Just a headsup, these days the typescript tooling is actually ergonomic with esbuild and vite. If you still use javascript and know about this tooling, I am very curious why you would choose to do so, because esbuild will literally compile AND bundle all your js before you can say "compilation".
What if you're not building a browser app. For a server side, NodeJS app? Sure, you can add a build step on the back end, but that's not free, as it comes with setup, having to run a transpiler before your code.
Also, using esbuild to transpile your TS will not actually check the types. It just transforms it back to JS. For typescript, you really need the official library which is slow and bloated.
Yes you need an extra build step, but really I cannot overstate how simple this step is. There is no webpack config hell, there is no giant dependency chain, there is no long wait for anything, there is no magic file globs and mimetypes. In 10-100ms, esbuild (a single small dependency) will take 3 command line arguments, grab all your linked TS from a single TS entrypoint file, and spit out a single (possibly minified) js file that you can immediately invoke with node. Instead of node bla.js, you do esbuild && node bla.js, you don't care what happens inside.
Indeed it will not check your types, but as stated elsewhere your IDE can do this for you. This is actually beautiful because it allows you to get correctness feedback on your code but your code will never fail to run due to arbitrary type complaints. If you later feel like you want the full correctness of TS, maybe during CI/CD, you can run the slower compiler and get a gatekeeper telling you if you are doing something fishy.
> What if you're not building a browser app. For a server side, NodeJS app? Sure, you can add a build step on the back end, but that's not free, as it comes with setup, having to run a transpiler before your code.

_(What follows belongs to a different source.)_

["O", 0.4747, 0.5048, 0.8326], ["Al", 0.4779, 0.9355, 0.6367], ["B", 0.0111, 0.6898, 0.5797], ["B", 0.5646, 0.7104, 0.5895], ["O", 0.2311, 0.2061, 0.6194], ["B", 0.2665, 0.8502, 0.8582], ["O", 0.3606, 0.4484, 0.9096], ["O", 0.4708, 0.6688, 0.7053], ["O", 0.9196, 0.6077, 0.5617], ["O", 0.94, 0.1287, 0.8273], ["O", 0.6706, 0.7168, 0.562], ["Al", 0.6301, 0.1765, 0.6717], ["O", 0.3149, 0.4333, 0.5767], ["O", 0.2798, 0.2071, 0.537], ["B", 0.4086, 0.837, 0.4786], ["O", 0.5856, 0.5686, 0.9002], ["Al", 0.1428, 0.2541, 0.5155], ["O", 0.2343, 0.5404, 0.9621], ["O", 0.6916, 0.5287, 0.9624], ["Al", 0.1494, 0.7578, 0.703], ["B", 0.2259, 0.2756, 0.8039], ["O", 0.3481, 0.9395, 0.8464], ["O", 0.3238, 0.2091, 0.8165], ["O", 0.5679, 0.2492, 0.9548], ["O", 0.8579, 0.2732, 0.7294], ["B", 0.8599, 0.1387, 0.6222], ["B", 0.447, 0.5926, 0.7366], ["O", 0.7778, 0.3023, 0.4571], ["B", 0.5623, 0.2439, 0.8347], ["O", 0.8224, 0.2499, 0.9042], ["Al", 0.6899, 0.3795, 0.4929], ["O", 0.1261, 0.6411, 0.58], ["B", 0.8898, 0.7562, 0.8641], ["O", 0.1946, 0.6123, 0.6957], ["O", 0.5283, 0.8532, 0.77], ["O", 0.784, 0.4732, 0.5236], ["Al", 0.1636, 0.4873, 0.5804], ["O", 0.8904, 0.8667, 0.4334], ["O", 0.7126, 0.0758, 0.876], ["Al", 0.7554, 0.5737, 0.5662], ["B", 0.2337, 0.9422, 0.7617], ["O", 0.0337, 0.7289, 0.9504], ["O", 0.4503, 0.9464, 0.4605], ["O", 0.4275, 0.9196, 0.6903], ["Al", 0.0205, 0.9107, 0.6306], ["O", 0.4803, 0.1877, 0.6997], ["B", 0.8483, 0.1455, 0.7278], ["Al", 0.8823, 0.1148, 0.8755], ["Al", 0.2388, 0.4766, 0.6745], ["O", 0.5262, 0.5929, 0.5924], ["O", 0.769, 0.746, 0.8605], ["O", 0.0789, 0.4021, 0.5428], ["O", 0.9764, 0.7992, 0.5944], ["O", 0.5643, 0.2958, 0.8731], ["O", 0.4759, 0.7792, 0.5072], ["O", 0.3827, 0.8711, 0.982], ["O", 0.0414, 0.0365, 0.4649], ["O", 0.645, 0.9239, 0.8272], ["O", 0.8417, 0.0718, 0.4897], ["Al", 0.377, 0.0645, 0.7091], ["O", 0.801, 0.6501, 0.737], ["Al", 0.8676, 0.4039, 0.8966], ["O", 0.145, 0.0031, 0.6185], ["O", 0.9574, 0.2079, 0.6139], ["O", 0.8535, 0.3592, 0.9936], ["O", 0.5426, 0.6931, 0.9593], ["O", 0.6378, 0.973, 0.5278], ["O", 0.7228, 0.4444, 0.6013], ["Al", 0.9509, 0.4859, 0.5213], ["O", 0.1475, 0.2614, 0.8929], ["O", 0.0098, 0.1697, 0.5226], ["O", 0.8798, 0.8843, 0.9855], ["Al", 0.1296, 0.3913, 0.864], ["O", 0.1717, 0.2673, 0.4631], ["O", 0.8961, 0.5698, 0.7979], ["O", 0.2521, 0.8337, 0.7388], ["O", 0.4896, 0.4686, 0.7396], ["O", 0.74, 0.1933, 0.6209], ["O", 0.586, 0.298, 0.7984], ["O", 0.7324, 0.0608, 0.9584], ["O", 0.3881, 0.3769, 0.9917], ["B", 0.795, 0.5942, 0.7744], ["O", 0.5704, 0.4633, 0.4713], ["Al", 0.0287, 0.0936, 0.7857], ["O", 0.1379, 0.4291, 0.6324], ["O", 0.5189, 0.8083, 0.6087], ["B", 0.5715, 0.837, 0.8083], ["Al", 0.4933, 0.4388, 0.8832], ["B", 0.6362, 0.0314, 0.8459], ["Al", 0.67, 0.6253, 0.8519], ["Al", 0.0296, 0.6056, 0.9166], ["O", 0.9315, 0.0702, 0.7432], ["O", 0.9367, 0.4903, 0.9337], ["Al", 0.6833, 0.1776, 0.9256], ["O", 0.1345, 0.6341, 0.4357], ["O", 0.9628, 0.649, 0.8656], ["O", 0.749, 0.1005, 0.7042], ["O", 0.94, 0.8708, 0.8686], ["O", 0.9771, 0.4933, 0.4696], ["B", 0.9627, 0.0943, 0.4936], ["O", 0.8735, 0.0144, 0.6362], ["Al", 0.5632, 0.4521, 0.7888], ["O", 0.7541, 0.8155, 0.6907], ["O", 0.2902, 0.7292, 0.8506], ["O", 0.2317, 0.0501, 0.9526], ["O", 0.0452, 0.8422, 0.6782], ["Al", 0.3426, 0.2658, 0.5797], ["O", 0.2807, 0.3554, 0.7106], ["O", 0.2975, 0.791, 0.4652], ["O", 0.5384, 0.1112, 0.8329], ["O", 0.9737, 0.4254, 0.8525], ["Al", 0.4033, 0.6537, 0.8237], ["O", 0.2067, 0.3903, 0.8171], ["O", 0.0154, 0.0406, 0.9014], ["Al", 0.3806, 0.063, 0.8161], ["O", 0.1595, 0.8844, 0.8786], ["Al", 0.6633, 0.2945, 0.5839], ["O", 0.1343, 0.9699, 0.7833], ["Al", 0.0866, 0.2739, 0.6348], ["Al", 0.4562, 0.3566, 0.6967], ["B", 0.6082, 0.5995, 0.9425], ["O", 0.8825, 0.4087, 0.6722], ["Al", 0.6932, 0.0995, 0.5035], ["O", 0.6119, 0.0195, 0.6505], ["Al", 0.1762, 0.2368, 0.7214], ["O", 0.7226, 0.6089, 0.669], ["B", 0.259, 0.505, 0.9224], ["O", 0.7156, 0.7565, 0.4746], ["O", 0.6785, 0.5663, 0.7928], ["Al", 0.7513, 0.9596, 0.6715], ["O", 0.1388, 0.2211, 0.7749], ["O", 0.3962, 0.4591, 0.6572], ["O", 0.6252, 0.1194, 0.4469], ["O", 0.2277, 0.1028, 0.7006]]}, "structure_after_r2scan": {"lattice_angstrom": [[10.88, 0.0, 0.0], [0.0, 10.88, 0.0], [0.0, 0.0, 32.182]], "sites_fractional": [["Si", 0.9863, 0.973, 0.4213], ["Si", 0.2568, 0.2866, 0.4217], ["Si", 0.0256, 0.5347, 0.423], ["Si", 0.2401, 0.7319, 0.4211], ["Si", 0.5157, 0.0199, 0.4219], ["Si", 0.7274, 0.2204, 0.4174], ["Si", 0.4912, 0.4596, 0.4258], ["Si", 0.7684, 0.7782, 0.4273], ["Si", 0.1224, 0.3886, 0.3785], ["Si", 0.3678, 0.1312, 0.3839], ["Si", 0.1302, 0.872, 0.3797], ["Si", 0.3893, 0.6199, 0.3847], ["Si", 0.6191, 0.3626, 0.3772], ["Si", 0.8792, 0.1174, 0.3804], ["Si", 0.6293, 0.8804, 0.3815], ["Si", 0.8679, 0.6281, 0.3843], ["Si", 0.0001, 0.2524, 0.3388], ["Si", 0.2518, 0.0015, 0.3389], ["Si", 0.9966, 0.7484, 0.3388], ["Si", 0.2568, 0.5061, 0.3381], ["Si", 0.4917, 0.2437, 0.3366], ["Si", 0.7514, 0.0006, 0.3371], ["Si", 0.5029, 0.7507, 0.3399], ["Si", 0.75, 0.4985, 0.3396], ["Si", 0.125, 0.125, 0.2958], ["Si", 0.375, 0.375, 0.2958], ["Si", 0.125, 0.625, 0.2958], ["Si", 0.375, 0.875, 0.2958], ["Si", 0.625, 0.125, 0.2958], ["Si", 0.875, 0.375, 0.2958], ["Si", 0.625, 0.625, 0.2958], ["Si", 0.875, 0.875, 0.2958], ["Si", 0.0, 0.0, 0.2535], ["Si", 0.25, 0.25, 0.2535], ["Si", 0.0, 0.5, 0.2535], ["Si", 0.25, 0.75, 0.2535], ["Si", 0.5, 0.0, 0.2535], ["Si", 0.75, 0.25, 0.2535], ["Si", 0.5, 0.5, 0.2535], ["Si", 0.75, 0.75, 0.2535], ["Si", 0.125, 0.375, 0.2113], ["Si", 0.375, 0.125, 0.2113], ["Si", 0.125, 0.875, 0.2113], ["Si", 0.375, 0.625, 0.2113], ["Si", 0.625, 0.375, 0.2113], ["Si", 0.875, 0.125, 0.2113], ["Si", 0.625, 0.875, 0.2113], ["Si", 0.875, 0.625, 0.2113], ["Si", 0.0, 0.25, 0.169], ["Si", 0.25, 0.0, 0.169], ["Si", 0.0, 0.75, 0.169], ["Si", 0.25, 0.5, 0.169], ["Si", 0.5, 0.25, 0.169], ["Si", 0.75, 0.0, 0.169], ["Si", 0.5, 0.75, 0.169], ["Si", 0.75, 0.5, 0.169], ["Si", 0.125, 0.125, 0.1268], ["Si", 0.375, 0.375, 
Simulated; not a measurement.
{"material": "amorphous Ca₀.₈Hf₀.₂O₁.₂ on GaN", "family": "amorphous insulators on GaN and silicon carbide", "design": {"channel": "GaN", "host": "Ca", "guest": "Hf", "share": 0.2, "nitrogen": 0}, "what": "one periodic stack of amorphous Ca₀.₈Hf₀.₂O₁.₂ and GaN(0001), with two interfaces", "formula": "Ca40Ga120Hf10H18N120O69", "method": "Quenched from the melt with the learned potential PET-MAD, and partly relaxed in r²SCAN with the channel's inner planes held. The barriers use this stack's line-up, HSE06 edges for the channel, and dielectric-dependent PBE0 edges for the vibrating glass. The channel is two mirrored halves, whose backs are capped with hydrogen and face each other across a gap.", "check_against_measurements": {"summary": "Barriers for holes were compared with 18 photoemission values from three groups, mostly of simple oxides on GaN. A change of insulator within one group's values was 0.63 eV off, against 1.03 eV for predicting no change, but among the metal oxides alone it was hardly better than predicting no change. Barriers for electrons failed the same check (1.6 eV off, no better than no change), and oxynitrides, the interface's own dipole and the other properties are unchecked.", "properties": {"barrier for holes": {"bar": "missed, with an error in a change of 0.63 eV, where 0.5 was allowed and predicting no change gives 1.03", "least_change_taken_as_resolved": "0.65 eV"}}, "failed": {"barrier for electrons": "an error in a change of 1.63 eV, against a bar of 0.50 and 1.60 for predicting no change"}},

It is free if your IDE uses the TypeScript language server and gives you errors integrated with your code editor. You don't have to transpile if you don't want to. You can, as you said, just use esbuild to strip away the type information.
> For typescript, you really need the official library which is slow and bloated.
See above. You absolutely don't. And it's not slow or bloated at all. It has incremental builds, which are essentially instantaneous after the initial build.